- Task directions:
In the pull request thread about Oracle support in PyDough, which issue number does the opening post by john-sanchez31 say it resolves?

- Text provided:

————

Add support for Oracle databases & dialect in PyDough by john-sanchez31 · Pull Request #484 · bodo-ai/PyDough

john-sanchez31 · 2026-02-03T15:42:58Z

Resolves #479

review-notebook-app · 2026-02-03T19:04:05Z

Check out this pull request on

See visual diffs & provide feedback on Jupyter Notebooks.

Powered by ReviewNB

…umns

…iff days, trunc week, trunc day, join_strings, extract quarters, cast int

hadia206

Good work John.
Please see my comments below

pydough/database_connectors/builtin_databases.py

pydough/sqlglot/transform_bindings/oracle_transform_bindings.py

hadia206 · 2026-03-10T19:46:12Z

pydough/sqlglot/transform_bindings/oracle_transform_bindings.py

+        self,
+        args: list[SQLGlotExpression],
+        types: list[PyDoughType],
+    ) -> SQLGlotExpression:


Add comment to explain why we needed to override the base, i.e. difference between this and the base?

————

- Information shown:
Surrogate-model predictions for real and hypothetical materials (not first-principles results).

PtSn₂ contact on ZnSe(001) / ML-r2SCAN meta-GGA / interface energy per unit area: 0.79 J/m²
Ca₂N contact on InGaAs₂(110) / ML-r2SCAN meta-GGA / interface energy per unit area: -0.69 J/m²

Task: estimate the ML-r2SCAN+rVV10 result for amorphous Sb22Ge25Si11Te42 (remark: a learned potential made the glass).
Answer: Young's modulus (Y) 27.9 GPa

Task: estimate the ML-r2SCAN meta-GGA result for Sr2OsO6 [P4_2/mnm] (at 300 K).
Answer: isotope-pure lattice thermal conductivity (LTC) 2.37 W/(m K)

SrScGa3O7 in Cmm2 by ML-r2SCAN+SOC -> spin-orbit-induced spin splitting in the valence band 0.03 meV
Ca3TaZn5Au3 in P-4 by ML-DFT-r2SCAN -> interband ε2 at 0.75 eV 56
La2Al4In3Sn in P-4m2 by ML-DFT-r2SCAN -> rms Fermi velocity ⟨v_F²⟩^(1/2) 6.65 ×10⁵ m/s
Li4Tb4Ni38Au in I4/mmm by ML-DFT-r2SCAN -> −Re(ε)/Im(ε) at a wavelength of 633 nm 0.37
Sr2ZnO3 in Pnma by ML-r2SCAN+SOC -> conduction-band spin splitting 0.0 meV
MgAu7In2Bi2 in C2/m by ML-DFT-r2SCAN -> DOS at EF 0.385 per eV per atom
Ta2Ni7Te in I4mm by ML-r2SCAN+rVV10 -> rms Fermi velocity ⟨v_F²⟩^(1/2) 2.89 ×10⁵ m/s
P6/mmm ScB2(11-20) on top of F-43m ZnS(100) by ML-r2SCAN+rVV10 with HSE06 band edges (remark: this method failed a lab check) -> Schottky barrier Φp 2.02 eV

Machine-learning estimates for known or invented materials (not calculations)

compound  symmetry  theory  remark  result
K21Rb3Nb8Te16Se16  I41/a  ML-HSE  -  estimated band gap 2.15 eV
interface of Hg0.25Cd0.5625Mg0.1875Te with CdSeTe (Te fraction 0.9375), (001) orientation, at the in-plane lattice constant of Hg0.5Cd0.5Te  -  ML-HSE06+SOC  this method failed a lab check  hole barrier from the first layer into the second 0.02 eV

According to ML-r2SCAN+rVV10, P6$_{3}$/mmc MoS$_{2}$(0001) covered by R-3c Ga$_{2}$O$_{3}$(01-12) (remark: this method failed a lab check) has a work of separation of 0.46 J/m².
According to ML-r2SCAN+rVV10, Pm-3m CsCl(110) covered by C2/m TaSb$_{2}$(001) (remark: this method failed a lab check) has a work of separation of 0.51 J/m².
At the ML-r2SCAN+rVV10 level, C2/c Y$_{2}$SiO$_{5}$(20-1) covered by P2$_{1}$/c Co$_{2}$Al$_{9}$(001) (remark: this method failed a lab check) shows a work of separation of 1.40 J/m².
According to ML-r2SCAN+rVV10, Pnma TiSi(110) covered by Ima2 Ba$_{2}$In$_{2}$O$_{5}$(100) (remark: this method failed a lab check) has a work of separation of 2.93 J/m².
At the ML-r2SCAN+rVV10 level, Pnma Sr$_{2}$Sn(101) covered by I4/mmm BaO$_{2}$(110) (remark: this method failed a lab check) shows a work of separation of 1.48 J/m².
At the ML-r2SCAN+rVV10 level, P4$_{2}$/mnm CoF$_{2}$(110) covered by P6$_{3}$/mmc Cr$_{2}$AlC(10-10), lattice match 4 (remark: this method failed a lab check) shows a work of separation of 0.99 J/m².
According to ML-r2SCAN+rVV10, P4/mmm Ba$_{2}$Nb$_{5}$O$_{9}$(001) covered by C2/m TiO(20-1) (remark: this method failed a lab check) has a work of separation of 2.54 J/m².
At the ML-r2SCAN+rVV10 level, C2/m AlWO$_{4}$(20-1) covered by P6$_{3}$/mmc NbSe$_{2}$(0001) (remark: this method failed a lab check) shows a work of separation of 0.35 J/m².
At the ML-r2SCAN+rVV10 level, F-43m ZnSe(100) covered by Cmcm DyCl$_{3}$(001), lattice match 2 (remark: this method failed a lab check) shows a work of separation of 0.22 J/m².
At the ML-r2SCAN+rVV10 level, P63/mmc Ho(10-10) on R-3c AlF3(01-12) (remark: this method failed a lab check) shows a work of separation of 1.18 J/m².
At the ML-r2SCAN+rVV10 level, C2/m Ga$_{2}$O$_{3}$(100) covered by P6$_{3}$/mmc Be(10-11) (remark: this method failed a lab check) shows a work of separation of 1.23 J/m².
At the ML-r2SCAN+rVV10 level, Pm-3m BaSnO$_{3}$(100) covered by P2/c ZnWO$_{4}$(010), lattice match 3 (remark: this method failed a lab check) shows a work of separation of 1.35 J/m².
Machine-learning estimates for materials that may not exist.

compound  theory  remark  electron barrier from the first layer into the second [eV]
InAs0.625P0.1875Sb0.1875/Zn0.25Cd0.1875Mg0.5625Se on GaSb(110)  ML-HSE06 with spin–orbit coupling  this method failed a lab check  0.68
interface of GaAs0.125Sb0.875 with In0.6875Ga0.3125P (substrate: In0.75Al0.25As(001))  ML-HSE06 with spin–orbit coupling  this method failed a lab check  -0.33
GaAs0.9375Sb0.0625/Al0.3125Ga0.6875As0.875Sb0.125 on GaP0.4375Sb0.5625(001)  ML-HSE06 with spin–orbit coupling  this method failed a lab check  0.31
interface of Al0.4375Ga0.5625Sb with In0.8125Ga0.1875As0.5P0.5 (substrate: InAs0.5625Sb0.4375(001))  ML-HSE06 with spin–orbit coupling  this method failed a lab check  -0.98
interface of Si0.96875Ge0.03125 with Ge (substrate: Si0.71875Ge0.28125(001))  ML-HSE06 with spin–orbit coupling  this method failed a lab check  0.55
interface of Zn0.5625Mg0.4375Se0.9375Te0.0625 with MgS (substrate: GaP(110))  ML-HSE06 with spin–orbit coupling  this method failed a lab check  0.41
interface of AlSb with GaAs0.0625Sb0.9375 (substrate: Al0.375Ga0.625Sb(110))  ML-HSE06 with spin–orbit coupling  this method failed a lab check  -0.61
interface of In0.9375Ga0.0625As0.75P0.25 with Al0.125Ga0.875Sb (substrate: GaSb(110))  ML-HSE06 with spin–orbit coupling  this method failed a lab check  0.99
interface of InP with In0.25Ga0.75As (substrate: GaAs(110))  ML-HSE06 with spin–orbit coupling  this method failed a lab check  -0.07
interface of In0.3125Al0.6875As0.75Sb0.25 with Al0.5625Ga0.4375As0.4375Sb0.5625 (substrate: InP(001))  ML-HSE06 with spin–orbit coupling  this method failed a lab check  0.24
Al0.3125Ga0.6875As0.875P0.125/GaAs on InP(110)  ML-HSE06 with spin–orbit coupling  this method failed a lab check  -0.30
AlAs0.625P0.375/In0.3125Al0.6875P on GaAs(001)  ML-HSE06 with spin–orbit coupling  this method failed a lab check  0.03
interface of Al0.5Ga0.5Sb with In0.4375Al0.5625As0.125Sb0.875 (substrate: GaAs(001))  ML-HSE06 with spin–orbit coupling  this method failed a lab check  -0.05
interface of GaAs0.375Sb0.625 with In0.25Al0.75As0.6875Sb0.3125 (substrate: GaSb(001))  ML-HSE06 with spin–orbit coupling  this method failed a lab check  0.49
interface of Al0.4375Ga0.5625As0.4375P0.5625 with AlAs (substrate: InP(001))  ML-HSE06 with spin–orbit coupling  this method failed a lab check  0.09
interface of In0.5625Ga0.4375As0.0625P0.9375 with In0.8125Al0.1875As0.5P0.5 (substrate: InP(001))  ML-HSE06 with spin–orbit coupling  this method failed a lab check  -0.10
interface of In0.625Ga0.375As with In0.9375Ga0.0625As0.8125Sb0.1875 (substrate: GaSb(001))  ML-HSE06 with spin–orbit coupling  this method failed a lab check  0.01
interface of In0.1875Al0.8125As0.0625Sb0.9375 with Al0.4375Ga0.5625Sb (substrate: InP(001))  ML-HSE06 with spin–orbit coupling  this method failed a lab check  0.06
interface of In0.75Al0.0625Ga0.1875P with In0.25Al0.375Ga0.375As (substrate: InP(001))  ML-HSE06 with spin–orbit coupling  this method failed a lab check  0.03
interface of Al0.6875Ga0.3125Sb with In0.625Al0.25Ga0.125As0.75Sb0.25 (substrate: ZnS0.125Te0.875(110))  ML-HSE06 with spin–orbit coupling  this method failed a lab check  -0.73
interface of InAs0.125P0.875 with Hg0.3125Zn0.6875Se (substrate: In0.4375Ga0.5625As(001))  ML-HSE06 with spin–orbit coupling  this method failed a lab check  -0.24
interface of Cu with Al0.375Ga0.625As (substrate: GaAs(001))  ML-HSE06 with spin–orbit coupling  this method failed a lab check  0.22
interface of InAs with In0.5625Ga0.4375As (substrate: In0.125Al0.875Sb(001))  ML-HSE06 with spin–orbit coupling  this method failed a lab check  0.04
interface of AlP with Si0.15625Ge0.84375 (substrate: Ge(110))  ML-HSE06 with spin–orbit coupling  this method failed a lab check  0.26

————

- Task response:
#479